If \(y = x^{x^{x^{\dots \text{to infinity}}}}\), prove that \(x \frac{dy}{dx} = \frac{y^2}{1 - y \log x}\).

Hint:

Logarithmic differentiation is the go-to method for functions that have variables in both the base and the exponent (like \(f(x)^{g(x)}\)) or for complex products/quotients. The trick for infinite towers or nested radicals is always to express the function in terms of itself, e.g., \(y = f(x, y)\).

Answer 1

Step 1: Understanding the Concept:
This problem involves an infinite power tower. The key to solving such problems is to recognize the self-similar nature of the expression. The expression in the exponent is the same as the original expression for y. This allows us to write a simpler, implicit equation for y, which can then be differentiated using logarithmic differentiation.
Step 2: Key Formula or Approach:
1. Rewrite the infinite tower in a finite form: \(y = x^y\).
2. Take the natural logarithm of both sides to bring the exponent down: \(\log y = y \log x\).
3. Differentiate both sides of the equation implicitly with respect to \(x\).
4. Solve the resulting equation for \(\frac{dy}{dx}\).
5. Rearrange the expression to match the required form.
Step 3: Detailed Explanation:
Given the function: \(y = x^{x^{x^{\dots}}}\).
Due to the infinite nature of the tower, we can write: \[ y = x^y \] Take the natural logarithm on both sides: \[ \log y = \log(x^y) \] Using the logarithm property \(\log(a^b) = b \log a\), we get: \[ \log y = y \log x \] Now, differentiate both sides with respect to \(x\), using the product rule on the right side: \[ \frac{d}{dx}(\log y) = \frac{d}{dx}(y \log x) \] \[ \frac{1}{y} \frac{dy}{dx} = \left(\frac{dy}{dx} \cdot \log x\right) + \left(y \cdot \frac{1}{x}\right) \] Now, we need to solve for \(\frac{dy}{dx}\).

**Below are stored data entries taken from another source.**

DFT results

Formula & Space group & System & Theory & Result & experiment \\
\hline
Na4CoO4 & P-1 & - & r2SCAN meta-GGA & enthalpy of formation -1.5 eV/atom & - \\
TaNbCo4In2 & P4/mmm & - & r2SCAN meta-GGA & magnetization M 0.0 μB per atom & - \\
Ba2AuSbO3 & I4mm & - & r2SCAN+rVV10 & enthalpy of formation -1.9 eV/atom & - \\
NiMn2ReO6 & P21/c & - & r2SCAN+U & magnetization M 0.0 μB per atom & - \\
GeO2 & Cmmm & - & HSE06 hybrid DFT & calculated smallest valence-to-conduction band separation at the same k-point 2.61 eV; density 5.71 g/cm³; decomposition energy (negative if stable) 217 meV atom⁻¹ & GeO2 (rutile, P42/mnm): band gap 4.68 eV; GeO2 (tetragonal, P42/mnm): density 6.24 g/cm³ \\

Group the terms containing \(\frac{dy}{dx}\) on one side: \[ \frac{1}{y} \frac{dy}{dx} - (\log x) \frac{dy}{dx} = \frac{y}{x} \] Factor out \(\frac{dy}{dx}\): \[ \frac{dy}{dx} \left(\frac{1}{y} - \log x\right) = \frac{y}{x} \] \[ \frac{dy}{dx} \left(\frac{1 - y \log x}{y}\right) = \frac{y}{x} \] Isolate \(\frac{dy}{dx}\): \[ \frac{dy}{dx} = \frac{y}{x} \cdot \frac{y}{1 - y \log x} = \frac{y^2}{x(1 - y \log x)} \] Finally, multiply both sides by \(x\) to get the desired form: \[ x \frac{dy}{dx} = \frac{y^2}{1 - y \log x} \] Step 4: Final Answer:
The relation \(x \frac{dy}{dx} = \frac{y^2}{1 - y \log x}\) has been proven.